NSF awards FIU $3 million for national pilot program to increase female physics majors
Armed with a $3 million National Science Foundation grant, researchers are heading back to high school to encourage more women to pursue careers in physics.
A team of researchers from Florida International University’s STEM Transformation Institute including Zahra Hazari, Geoff Potvin and Laird Kramer will partner with Texas A&M University – Commerce, the American Physical Society (APS) and the American Association of Physics Teachers (AAPT). They will unite 16,000 high school physics teachers behind a movement – a movement where each physics teacher will recruit at least one female student to pursue a physics major in college.
“We could accomplish something that’s never been done in history,” Hazari said. “We could change the face of physics in the United States.”
Today, the field is typically dominated by men in the United States. While women make up half of the students in introductory physics courses in high school, just 20 percent of incoming college freshmen that declare an interest in physics are women, Hazari said. In addition, only 8 percent of bachelor’s degrees awarded to women were in science, technology, engineering and math (STEM) fields, according to a 2016 STEM index produced by defense giant Raytheon and U.S. News and World Report.
The first phase of the project, slated to start with the new school year in August, will involve 10 teachers from urban, suburban and rural schools who will pilot the program. They will ensure that the lessons and best practices such as recognizing students who solve difficult problems or having students request help from successful women in their physics classrooms can be adapted for students throughout the country.

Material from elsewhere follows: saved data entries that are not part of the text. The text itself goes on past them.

O 6.782 4.116 1.269
O 6.886 -3.807 1.364
O 1.819 1.918 1.405
O 5.113 6.237 1.373
O 4.877 -5.199 1.595
O 1.432 -1.058 1.727
O 8.093 -1.049 1.748
O 4.656 2.902 1.847
Hf 6.862 -5.624 2.294
Hf 3.327 -1.697 2.346
Hf 9.999 -1.734 2.312
Hf 6.559 2.286 2.391
Hf 6.813 -2.253 2.746
Hf 3.308 1.74 2.83
Hf 10.036 1.724 2.786
Hf 6.526 5.74 2.786
O 8.724 -2.873 3.443
O 5.266 1.048 3.409
O 11.969 1.125 3.405
O 8.47 5.115 3.459
O 8.316 -6.021 3.831
O 4.828 -2.09 3.829
O 11.536 -2.085 3.829
O 8.047 1.901 3.838
O 6.564 -4.104 3.939
O 3.088 -0.091 3.908
O 9.802 -0.051 3.936
O 6.319 3.88 3.927
O 3.523 3.098 4.341
O 10.214 3.125 4.26
O 6.723 7.101 4.296
O 7.001 -0.905 4.354
Hf 11.796 -0.205 4.938
Hf 8.53 -4.224 4.968
Hf 5.069 -0.266 4.955
Hf 8.295 3.734 4.955
Hf 5.095 -3.7 5.4
Hf 1.584 0.302 5.414
Hf 8.288 0.281 5.388
Hf 4.805 4.286 5.384
O 3.159 -3.071 6.046
O 9.857 -2.985 5.966
O 6.359 0.96 5.968
O 6.632 -7.034 6.059
O 7.027 -3.759 6.382
O 3.563 0.135 6.418
O 10.285 0.136 6.427
O 1.818 2.08 6.432
O 6.802 4.13 6.415
O 5.306 -1.842 6.521
O 8.53 2.128 6.512
O 5.067 6.112 6.514
O 4.899 -5.096 6.849
O 1.413 -1.104 6.88
O 8.115 -1.044 6.922
O 4.623 2.947 6.918
Hf 3.345 -1.66 7.541
Hf 10.078 -1.675 7.498
Hf 6.53 2.262 7.541
Hf 6.929 -5.56 7.659
Hf 6.796 -2.239 8.004
Hf 10.062 1.732 7.997
Hf 6.576 5.687 7.987
O 8.839 -4.319 8.061
Hf 3.258 1.849 8.068
O 8.773 -2.951 8.539
O 5.306 0.966 8.483
O 8.504 5.112 8.624
O 11.958 1.122 8.653
O 6.364 -4.033 8.959
O 11.579 -2.09 8.981
O 4.846 -2.005 9.025
O 1.293 1.47 8.976
O 8.053 1.839 9.012
O 9.785 -0.159 9.083
O 3.092 -0.125 9.116
O 6.366 3.867 9.061
O 10.183 3.138 9.438
O 7.074 -0.885 9.516
O 6.791 7.042 9.527
O 3.866 2.768 9.644
Hf 11.754 -0.291 10.113
Hf 5.059 -0.219 10.093
Hf 8.276 3.717 10.112

O in place of one Hf atom (Hf29O65Os2, charge -5, atomic moments summing to 1 μB), loosely relaxed in r2SCAN:
96
Lattice="6.4237 7.9564 -0.0022 -0.0163 0.0104 10.3299 6.9675 -7.949 -0.019" pbc="T T T"
Os 8.344 0.268 0.09
Hf 5.128 -3.713 0.241
Os 1.594 0.329 0.218
Hf 4.826 4.212 0.317
O 6.469 0.825 0.732
O 6.733 -7.129 0.909
O 9.97 -3.272 0.865
O 3.195 -3.158 0.904
O 8.23 -1.367 0.964
O 10.228 0.277 1.125
O 7.084 -3.852 1.223
O 3.516 0.141 1.191
O 8.554 2.032 1.202
O 5.281 6.048 1.203
O 5.341 -1.816 1.344
O 1.857 2.121 1.319
O 6.868 3.967 1.318
O 4.926 -5.127 1.678
O 1.442 -1.142 1.689
O 4.73 2.693 1.672
Hf 3.302 -1.732 2.343
Hf 6.838 -5.64 2.383
Hf 6.654 2.009 2.415
Hf 7.24 -1.954 2.625
Hf 10.047 1.581 2.793
Hf 3.329 1.726 2.796
Hf 6.517 5.667 2.791
O 7.61 0.052 2.929
O 5.208 0.982 3.44
O 12.002 1.082 3.402
O 8.744 -2.826 3.477
O 8.438 5.105 3.474
O 8.34 -6.036 3.828
O 8.181 2.057 3.84
O 6.57 -4.147 3.885
O 4.562 -2.139 3.923
O 3.045 -0.075 3.894
O 6.327 3.748 3.915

By 2018, the campaign will expand to 24 teachers. If all goes as planned, there will be a nationwide rollout by 2019 with a targeted goal of reaching 16,000 physics educators – or about 60 percent of all high school physics teachers.
If only one-third of the nation’s high school physics teachers recruited at least one female student to pursue a physics major, the nation’s gender gap in physics careers could be sharply alleviated, Hazari said.
“We could achieve the largest increase of women in physics in any decade in history,” Hazari said. “It’s very exciting to encourage women to participate in physics when they might not have considered it before and they may be perfect, they might have a love for physics they never knew existed.”
At the conclusion of the project in 2020, researchers will have more data to determine how their methods might be applied to other STEM fields, including engineering, where women traditionally have been underrepresented.